*** Opening Excerpt to read ***
The obsession with SOTA needs to stop


Source: I generated this. I should be doing better things with my time.

(This is a rough draft. I may do some heavy edits to this over time. Stay tuned.)

One of my biggest frustrations with machine learning (I guess more specifically deep learning) has been the absolutely abysmal quality of reviews that has come out over the past few years. A very common trope is the rejection of a paper because it fails to ‘beat SOTA’ (state-of-the-art), amongst many other critiques (‘lacks novelty’, ‘too theoretical’, etc.). I want to specifically vent about the obsession of SOTA and why I think it is not only stupid, but incentivises bad research.

To start off, I want to get off my chest that I don’t have a problem with SOTA-chasing per se as a research contribution. If you come from an engineering mindset where you want to maximise the performance of some model on a real-world setting then sure, you would place lots of emphasis on obtaining state-of-the-art performance. We want to have the best performing algorithms deployed in the real world, else self-driving cars might drive off of cliffs and kill their owners. Obviously, there are many other research contributions one could pursue: optimising for other useful metrics (e.g. memory footprint, inference speed), comparing algorithms, performing ablations, testing hypotheses, new perspectives, and so forth. My main issue lies with reviewers (and authors) placing exhorbitant emphasis on “SOTA”. There are two main reasons why I have absolute disdain for ths:

In my experience reading papers in machine learning, many authors appear to lack a basic understanding for how to properly evaluate a machine learning model – or, maybe they do but want to appease silly reviewers who don’t know how to do it. After all, the ultimate unit of currency in academia is the (published) paper and this often incentivises sloppiness. Here are all of the things I have seen people do (or not do) when it comes to papers proposing SOTA contributions:

Both authors and reviewers are often ignorant of the above points, though my criticism lies more with reviewers because they are meant to be the gatekeepers of the literature (and I mean gatekeeping in a good way, not the malevolent elitist way). When reviewers are ignorant of it and are obsessed with SOTA, they end up accepting papers that claim SOTA but whose claims are barely supported statistically. This just adds noise to the literature and makes life harder for the honest researcher who is actually trying to beat SOTA in a a principled manner. Maybe that honest researcher finds that at the end of the day none of the algorithms compared really do any better than the other, but reviewers won’t care about their paper because ~novelty and SOTA wins above everything else~. On the other hand, reviewers can also end up rejecting papers on the basis of not beating SOTA because they value it disproportionally at the expense of all of the other interesting contributions and results that the paper may have proposed (see bullet point (e)).
*** Closing Excerpt to read ***
Assigned task: According to the post about the obsession with SOTA in machine learning, what is the ultimate unit of currency in academia?
*** Opening Dataset excerpts ***
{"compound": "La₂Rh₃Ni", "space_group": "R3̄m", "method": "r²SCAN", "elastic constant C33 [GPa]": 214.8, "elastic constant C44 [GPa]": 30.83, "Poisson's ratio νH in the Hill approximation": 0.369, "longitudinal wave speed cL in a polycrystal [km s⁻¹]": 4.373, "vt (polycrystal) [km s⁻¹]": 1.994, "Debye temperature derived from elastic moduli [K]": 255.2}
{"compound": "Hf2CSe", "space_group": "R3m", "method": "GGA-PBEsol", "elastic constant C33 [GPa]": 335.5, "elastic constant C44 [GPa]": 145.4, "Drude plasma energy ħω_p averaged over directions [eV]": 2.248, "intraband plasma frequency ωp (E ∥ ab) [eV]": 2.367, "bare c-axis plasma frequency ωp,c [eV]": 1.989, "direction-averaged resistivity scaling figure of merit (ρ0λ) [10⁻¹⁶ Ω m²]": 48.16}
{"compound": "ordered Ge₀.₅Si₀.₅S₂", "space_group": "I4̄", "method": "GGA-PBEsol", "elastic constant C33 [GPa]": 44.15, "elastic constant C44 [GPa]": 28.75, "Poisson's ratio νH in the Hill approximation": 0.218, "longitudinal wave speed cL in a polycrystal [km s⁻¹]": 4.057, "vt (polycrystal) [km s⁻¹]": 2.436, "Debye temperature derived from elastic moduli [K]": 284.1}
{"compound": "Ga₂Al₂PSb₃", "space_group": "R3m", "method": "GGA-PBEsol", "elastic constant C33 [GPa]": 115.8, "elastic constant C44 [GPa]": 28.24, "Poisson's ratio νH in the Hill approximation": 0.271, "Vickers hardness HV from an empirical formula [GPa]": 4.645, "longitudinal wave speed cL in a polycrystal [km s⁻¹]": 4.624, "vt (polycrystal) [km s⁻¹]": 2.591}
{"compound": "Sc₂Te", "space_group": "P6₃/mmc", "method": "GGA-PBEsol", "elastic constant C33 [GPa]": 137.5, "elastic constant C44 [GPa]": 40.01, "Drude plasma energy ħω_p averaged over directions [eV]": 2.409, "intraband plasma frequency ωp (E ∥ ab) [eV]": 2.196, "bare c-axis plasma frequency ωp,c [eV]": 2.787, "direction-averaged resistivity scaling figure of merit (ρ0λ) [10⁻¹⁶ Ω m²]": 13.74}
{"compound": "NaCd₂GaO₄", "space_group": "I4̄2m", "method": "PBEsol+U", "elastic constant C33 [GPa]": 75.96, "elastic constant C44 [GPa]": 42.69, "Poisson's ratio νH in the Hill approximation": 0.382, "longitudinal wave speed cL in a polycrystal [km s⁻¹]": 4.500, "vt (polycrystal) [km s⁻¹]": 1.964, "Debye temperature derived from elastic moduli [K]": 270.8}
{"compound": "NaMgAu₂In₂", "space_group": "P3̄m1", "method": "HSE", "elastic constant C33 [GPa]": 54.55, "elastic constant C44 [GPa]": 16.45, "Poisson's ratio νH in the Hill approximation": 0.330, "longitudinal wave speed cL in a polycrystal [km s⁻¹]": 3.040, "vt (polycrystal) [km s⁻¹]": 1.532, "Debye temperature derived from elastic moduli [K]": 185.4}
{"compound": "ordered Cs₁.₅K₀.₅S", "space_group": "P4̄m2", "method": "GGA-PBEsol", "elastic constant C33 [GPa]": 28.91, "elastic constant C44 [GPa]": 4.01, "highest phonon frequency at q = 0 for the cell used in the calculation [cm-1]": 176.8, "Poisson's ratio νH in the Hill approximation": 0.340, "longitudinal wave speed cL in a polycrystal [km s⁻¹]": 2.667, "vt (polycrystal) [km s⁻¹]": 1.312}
*** Closing Dataset excerpts ***
Answer space: The (published) paper.